• Tasks and exercises:
1. Using the text on SAW reanalyze lasso, explain in one or two sentences why the --bin-size parameter can be given a list of INTs.
2. List every option beginning with two hyphens that is set in the command shown in the text on SAW reanalyze lasso, together with the value assigned to each.

The interactive tool in StereoMap can manually delineate closed regions of interest. It needs SAW reanalyze lasso to extract feature expression matrices of regions, using the GeoJSON from StereoMap.

Run the pipeline for lasso, and set up the command as below:

saw reanalyze lasso \
    --gef=/path/to/input/GEF \
    --lasso-geojson=/path/to/lasso/GeoJSON \
    --bin-size=1,20,50 \
    --output=/path/to/output/lasso

--bin-size parameter can accept a list of INTs to generate expression matrices with multiple bin sizes at once.

Lasso outputs based on bin GEF are listed:

lasso
├── <label1>
│       ├── SN.<label1>.label.gef  ##lasso GEF of bin1
│       └── segmentation
│              ├── SN.lasso.<bin_size_list[0]>.<label1>.gem.gz  ##GEM of lasso area of different bin sizes
│              ...

• Recorded information:
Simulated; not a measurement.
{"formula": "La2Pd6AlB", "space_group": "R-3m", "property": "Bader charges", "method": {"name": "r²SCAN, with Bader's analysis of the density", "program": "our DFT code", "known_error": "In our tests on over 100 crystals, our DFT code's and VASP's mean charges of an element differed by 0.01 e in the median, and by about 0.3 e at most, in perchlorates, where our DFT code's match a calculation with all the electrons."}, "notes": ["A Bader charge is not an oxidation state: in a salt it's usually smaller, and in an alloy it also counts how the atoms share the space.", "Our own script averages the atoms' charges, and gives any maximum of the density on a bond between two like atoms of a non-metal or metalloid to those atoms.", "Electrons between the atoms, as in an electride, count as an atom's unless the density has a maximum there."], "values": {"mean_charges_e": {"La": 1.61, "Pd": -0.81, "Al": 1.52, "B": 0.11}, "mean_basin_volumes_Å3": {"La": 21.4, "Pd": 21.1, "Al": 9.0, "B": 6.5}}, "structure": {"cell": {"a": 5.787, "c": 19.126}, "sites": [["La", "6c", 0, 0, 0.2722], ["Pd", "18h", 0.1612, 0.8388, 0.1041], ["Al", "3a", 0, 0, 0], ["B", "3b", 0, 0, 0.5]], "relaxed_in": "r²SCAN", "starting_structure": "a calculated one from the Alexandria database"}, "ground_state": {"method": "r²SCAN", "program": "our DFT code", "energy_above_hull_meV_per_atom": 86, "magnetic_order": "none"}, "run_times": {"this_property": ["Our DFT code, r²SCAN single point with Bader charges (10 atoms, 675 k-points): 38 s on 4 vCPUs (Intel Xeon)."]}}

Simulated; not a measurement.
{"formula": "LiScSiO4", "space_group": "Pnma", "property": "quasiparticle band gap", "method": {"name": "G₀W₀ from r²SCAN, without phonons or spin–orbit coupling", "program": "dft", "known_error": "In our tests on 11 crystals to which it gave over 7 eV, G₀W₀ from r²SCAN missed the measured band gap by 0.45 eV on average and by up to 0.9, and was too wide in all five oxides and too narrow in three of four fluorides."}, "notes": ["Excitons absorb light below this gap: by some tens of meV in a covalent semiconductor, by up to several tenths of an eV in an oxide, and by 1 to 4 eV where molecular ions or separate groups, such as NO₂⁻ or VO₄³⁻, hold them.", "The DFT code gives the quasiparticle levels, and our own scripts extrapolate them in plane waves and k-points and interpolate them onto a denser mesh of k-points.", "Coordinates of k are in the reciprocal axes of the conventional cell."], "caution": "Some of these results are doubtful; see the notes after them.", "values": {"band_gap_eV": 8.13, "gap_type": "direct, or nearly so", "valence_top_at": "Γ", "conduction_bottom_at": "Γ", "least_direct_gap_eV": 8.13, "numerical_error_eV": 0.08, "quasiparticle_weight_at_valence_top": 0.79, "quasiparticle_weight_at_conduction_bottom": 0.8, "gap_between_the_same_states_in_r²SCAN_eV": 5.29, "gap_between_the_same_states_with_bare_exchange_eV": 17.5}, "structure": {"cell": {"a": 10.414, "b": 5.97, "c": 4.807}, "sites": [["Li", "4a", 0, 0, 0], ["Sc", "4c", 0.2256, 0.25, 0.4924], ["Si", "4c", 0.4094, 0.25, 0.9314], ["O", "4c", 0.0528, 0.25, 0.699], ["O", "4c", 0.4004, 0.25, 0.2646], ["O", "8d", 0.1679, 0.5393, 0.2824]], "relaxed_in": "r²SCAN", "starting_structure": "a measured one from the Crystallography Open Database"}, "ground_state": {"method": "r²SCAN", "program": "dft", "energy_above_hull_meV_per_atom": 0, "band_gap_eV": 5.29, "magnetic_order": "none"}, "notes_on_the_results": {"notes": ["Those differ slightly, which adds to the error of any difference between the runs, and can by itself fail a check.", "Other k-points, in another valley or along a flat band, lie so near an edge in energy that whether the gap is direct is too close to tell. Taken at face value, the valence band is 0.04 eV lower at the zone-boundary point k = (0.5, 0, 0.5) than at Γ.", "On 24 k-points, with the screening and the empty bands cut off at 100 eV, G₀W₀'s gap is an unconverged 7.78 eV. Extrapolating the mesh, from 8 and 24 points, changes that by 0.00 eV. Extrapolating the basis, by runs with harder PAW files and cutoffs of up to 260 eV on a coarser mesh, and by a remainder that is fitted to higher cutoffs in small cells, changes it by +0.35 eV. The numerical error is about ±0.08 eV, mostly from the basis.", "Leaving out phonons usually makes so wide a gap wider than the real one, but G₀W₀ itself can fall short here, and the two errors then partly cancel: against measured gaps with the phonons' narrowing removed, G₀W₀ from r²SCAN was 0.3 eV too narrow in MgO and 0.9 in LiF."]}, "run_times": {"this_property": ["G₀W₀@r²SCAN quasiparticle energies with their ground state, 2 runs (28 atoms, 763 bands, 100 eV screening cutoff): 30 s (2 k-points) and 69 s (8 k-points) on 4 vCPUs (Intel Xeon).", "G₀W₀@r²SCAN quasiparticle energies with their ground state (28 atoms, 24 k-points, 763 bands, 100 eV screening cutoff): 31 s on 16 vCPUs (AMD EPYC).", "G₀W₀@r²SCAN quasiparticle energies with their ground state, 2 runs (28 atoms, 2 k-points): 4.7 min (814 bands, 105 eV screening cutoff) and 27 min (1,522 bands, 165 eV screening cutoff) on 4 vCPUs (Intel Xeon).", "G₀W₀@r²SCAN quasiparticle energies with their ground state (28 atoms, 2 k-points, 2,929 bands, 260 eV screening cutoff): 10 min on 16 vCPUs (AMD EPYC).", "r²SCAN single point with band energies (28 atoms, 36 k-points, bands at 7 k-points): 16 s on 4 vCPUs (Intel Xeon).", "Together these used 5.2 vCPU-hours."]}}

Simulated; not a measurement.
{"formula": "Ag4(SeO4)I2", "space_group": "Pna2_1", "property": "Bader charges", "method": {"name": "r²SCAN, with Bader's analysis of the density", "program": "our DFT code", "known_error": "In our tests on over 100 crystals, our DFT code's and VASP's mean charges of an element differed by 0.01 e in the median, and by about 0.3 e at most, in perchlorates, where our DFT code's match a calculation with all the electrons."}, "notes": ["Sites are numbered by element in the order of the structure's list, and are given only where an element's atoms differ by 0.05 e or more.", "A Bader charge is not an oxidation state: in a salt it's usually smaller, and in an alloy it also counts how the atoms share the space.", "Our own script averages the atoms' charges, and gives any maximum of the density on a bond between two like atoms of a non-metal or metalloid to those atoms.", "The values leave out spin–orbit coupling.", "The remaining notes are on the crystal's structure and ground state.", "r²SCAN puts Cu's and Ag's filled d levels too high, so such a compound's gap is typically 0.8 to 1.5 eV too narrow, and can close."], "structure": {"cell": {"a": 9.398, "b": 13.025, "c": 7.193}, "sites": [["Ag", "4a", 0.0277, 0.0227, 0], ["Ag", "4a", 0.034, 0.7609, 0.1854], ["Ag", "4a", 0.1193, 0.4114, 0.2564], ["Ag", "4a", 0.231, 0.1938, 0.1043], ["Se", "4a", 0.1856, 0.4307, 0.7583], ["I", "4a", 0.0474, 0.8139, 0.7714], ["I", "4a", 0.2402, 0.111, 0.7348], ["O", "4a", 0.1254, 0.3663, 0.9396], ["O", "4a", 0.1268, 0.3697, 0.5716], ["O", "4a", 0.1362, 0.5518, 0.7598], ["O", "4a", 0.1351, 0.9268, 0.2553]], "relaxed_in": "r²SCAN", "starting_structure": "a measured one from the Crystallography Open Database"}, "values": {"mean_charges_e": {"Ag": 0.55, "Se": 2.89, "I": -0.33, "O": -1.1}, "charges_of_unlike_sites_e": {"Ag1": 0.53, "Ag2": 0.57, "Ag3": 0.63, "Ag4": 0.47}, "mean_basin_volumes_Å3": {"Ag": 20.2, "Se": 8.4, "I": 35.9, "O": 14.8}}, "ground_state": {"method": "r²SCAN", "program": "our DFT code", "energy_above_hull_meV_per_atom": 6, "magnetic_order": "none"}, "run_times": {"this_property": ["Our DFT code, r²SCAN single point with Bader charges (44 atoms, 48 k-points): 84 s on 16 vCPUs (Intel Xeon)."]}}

• Answers in order:
1. The --bin-size parameter can accept a list of INTs so that expression matrices with multiple bin sizes are generated at once.

2.
- --gef: /path/to/input/GEF
- --lasso-geojson: /path/to/lasso/GeoJSON
- --bin-size: 1,20,50
- --output: /path/to/output/lasso